A Mazda official from Japan said the company worried that Americans, who have long preferred big engines, don't have a great opinion of turbo 4 cylinders.
He also assured that the CX-7 turbo, with high-tech features, is long-lived and durable. But, of course, time and the experience of real-world CX-7 drivers will tell.
The CX-7 has only one transmission: A 6-speed automatic with shift-it-yourself mechanism.
Handling is noteworthy
No wonder. The windshield is steeply raked at a 66-degree angle, which is more than what's on some sports cars.
While this gives the CX-7 a sporty look, it also makes for some large side pillars by the windshield. So drivers must look carefully around these pillars when making turns.
The rack-and-pinion steering is more responsive than I expected in a crossover vehicle. In fact, the CX-7's steering feels like a sports car's.
I just wish the steering wheel was a bit larger in diameter, because its smallish size tends to make drivers turn it a bit farther than they need and then further adjustments follow.
The CX-7 gives good views over traffic because of the high seat height, and passengers can notice some head toss when the vehicle is going aggressively through curves and turns.
But the test CX-7 handled admirably, holding its line on mountain roads with nary a tire squeal. There's also no unsettling feeling of weight shifting precipitously in this nicely done crossover, and brakes had strong stopping power.
The test CX-7, with 18-inch tires, had a lot of road noise coming into the passenger compartment, and passengers routinely felt road vibrations through the seat cushions.
Seats feel both cushioned and supportive, though, at 5 feet 4, I never could see the end of the CX-7's hood. I had a great view of the windshield wipers, instead.
Three full-size golf bags fit into the cargo area when the rear seats are in use. But when more room is needed back there, the rear seatbacks don't fold down quite flat and the front passenger seatback doesn't fold forward at all. I guess Mazda emphasized the "zoom-zoom," rather than cargo-hauling practicality, in this crossover.

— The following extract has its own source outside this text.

"BEB": 13.0}, {"member": "Mo(NMe2)3 (X = NMe2, dimethylamido)", "BEB": 28.3}, {"member": "Mo(OH)3 (X = OH, hydroxo)", "BEB": 9.79}, {"member": "Mo(OMe)3 (X = OMe, methoxo)", "BEB": 17.3}, {"member": "Mo(O2CH)3 (X = O2CH, formato)", "BEB": 16.6}, {"member": "Mo(OAc)3 (X = OAc, acetato)", "BEB": 24.0}]}, {"quantity": "the mean static electronic polarisability, in Å³", "methods_and_checks": ["ωB97M-V without its VV10 term, in PySCF, with all electrons in x2c-TZVPPall and diffuse functions. The polarisability is the electronic part alone, from the dipole in small static fields. The check that follows covers only the members that are marked as within it. On 16 measured polarisabilities (of hydrides, halides, three metallocenes and OsO4), ωB97M-V is off by a mean of 0.31 Å³ (3.6%), which passes the limit of 6% that was set beforehand, as do its trends."], "members": [{"member": "Mo(allyl)3 (X = allyl, allyl)", "ωB97M-V": 22.0}, {"member": "MoH3 (X = H)", "ωB97M-V": 7.57}, {"member": "MoMe3 (X = Me)", "ωB97M-V": 13.6}, {"member": "MoF3 (X = F)", "ωB97M-V": 5.41}, {"member": "MoCl3 (X = Cl)", "ωB97M-V": 12.4}, {"member": "MoBr3 (X = Br)", "ωB97M-V": 16.1}, {"member": "MoI3 (X = I)", "ωB97M-V": 23.0}, {"member": "Mo(NH2)3 (X = NH2, amido)", "ωB97M-V": 11.0}, {"member": "Mo(NMe2)3 (X = NMe2, dimethylamido)", "ωB97M-V": 23.4}, {"member": "Mo(OH)3 (X = OH, hydroxo)", "ωB97M-V": 8.04}, {"member": "Mo(OMe)3 (X = OMe, methoxo)", "ωB97M-V": 14.2}, {"member": "Mo(O2CH)3 (X = O2CH, formato)", "ωB97M-V": 12.5}, {"member": "Mo(OAc)3 (X = OAc, acetato)", "ωB97M-V": 18.5}]}]}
0.197, 0.7432], ["O", 0.6888, 0.3482, 0.6402], ["O", 0.2928, 0.8332, 0.7761], ["O", 0.7281, 0.2138, 0.789], ["O", 0.7453, 0.5166, 0.8566], ["Zr", 0.1561, 0.4868, 0.6704], ["O", 0.1972, 0.1546, 0.8191], ["Ga", 0.7555, 0.8322, 0.6816], ["Ga", 0.1387, 0.0249, 0.7051], ["O", 0.1485, 0.3267, 0.639], ["O", 0.3361, 0.6746, 0.9595], ["O", 0.3601, 0.4284, 0.847], ["Ga", 0.5201, 0.9296, 0.881], ["N", 0.461, 0.046, 0.9043], ["Zr", 0.9388, 0.9038, 0.7641], ["N", 0.1735, 0.9613, 0.8659], ["Ga", 0.7596, 0.3637, 0.8139], ["O", 0.5895, 0.4903, 0.7359], ["Ga", 0.4795, 0.6302, 0.6588], ["Ga", 0.2345, 0.423, 0.779], ["O", 0.1196, 0.7185, 0.8311], ["Ga", 0.84, 0.5003, 0.6533], ["Zr", 0.862, 0.5292, 0.9311], ["Zr", 0.9397, 0.3571, 0.766], ["O", 0.3426, 0.1706, 0.6404], ["O", 0.474, 0.4769, 0.6397], ["Ga", 0.333, 0.0147, 0.6583], ["O", 0.0688, 0.8797, 0.7967], ["Ga", 0.6682, 0.3388, 0.8704], ["O", 0.1701, 0.8657, 0.6396], ["Zr", 0.6555, 0.1711, 0.9334], ["O", 0.0005, 0.4956, 0.6413], ["Ga", 0.4645, 0.5468, 0.7167], ["Zr", 0.4237, 0.763, 0.7721], ["Zr", 0.5922, 0.5307, 0.7782], ["Zr", 0.9681, 0.595, 0.7222], ["Ga", 0.0132, 0.1664, 0.6582], ["N", 0.6441, 0.8185, 0.6455], ["O", 0.3298, 0.5161, 0.9114], ["O", 0.7197, 0.7145, 0.7966], ["Zr", 0.0837, 0.7025, 0.7879], ["O", 0.522, 0.0184, 0.9623], ["O", 0.1221, 0.3324, 0.9598], ["O", 0.139, 0.3785, 0.7452], ["O", 0.061, 0.3146, 0.7978], ["Zr", 0.1507, 0.6767, 0.8702], ["O", 0.9383, 0.9908, 0.9087], ["Ga", 0.3457, 0.3195, 0.6658], ["O", 0.8683, 0.8588, 0.8534], ["O", 0.8538, 0.6723, 0.9616], ["O", 0.3721, 0.7886, 0.8603], ["N", 0.3342, 0.4781, 0.687], ["O", 0.7175, 0.9784, 0.6941], ["O", 0.8723, 0.1727, 0.7424], ["O", 0.9872, 0.9983, 0.6382], ["O", 0.4466, 0.6126, 0.752], ["O", 0.2576, 0.9678, 0.6939], ["O", 0.8667, 0.6738, 0.6389], ["O", 0.9631, 0.7325, 0.7518], ["Zr", 0.4963, 0.6669, 0.9334], ["O", 0.565, 0.959, 0.755], ["Ga", 0.655, 0.9934, 0.6567], ["O", 0.8224, 0.4045, 0.7384], ["Zr", 0.5258, 0.1043, 0.7768], ["N", 0.0092, 0.1717, 0.8586], ["O", 0.6777, 0.9866, 0.8573], ["O", 0.3873, 0.4078, 0.7896], ["O", 0.2601, 0.2127, 0.8961], ["O", 0.3858, 0.0877, 0.8094], ["Zr", 0.3542, 0.8799, 0.9367], ["Ga", 0.0031, 0.8482, 0.6525], ["Ga", 0.5094, 0.3452, 0.9537], ["O", 0.1082, 0.601, 0.6955], ["O", 0.6995, 0.3554, 0.9085], ["O", 0.7744, 0.2827, 0.8499], ["O", 0.9997, 0.527, 0.9028], ["O", 0.2358, 0.7169, 0.9114], ["N", 0.6061, 0.3838, 0.8026], ["N", 0.0699, 0.0651, 0.7379], ["Ga", 0.1958, 0.9781, 0.8248], ["O", 0.3201, 0.6373, 0.6423], ["O", 0.4811, 0.2487, 0.8613], ["Zr",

Maximum cargo space is 58.6 cubic feet, and the CX-7's towing capacity is just 2,000 pounds, which is less than the 3,500-pound maximum of a compact SUV like Ford's Escape.
A final note: Don't confuse the CX-7 with the Mazda CX-9. The slightly larger CX-9 has three rows of seats compared with the two rows of seats in the CX-7. Styling, however, is similar for both CX vehicles.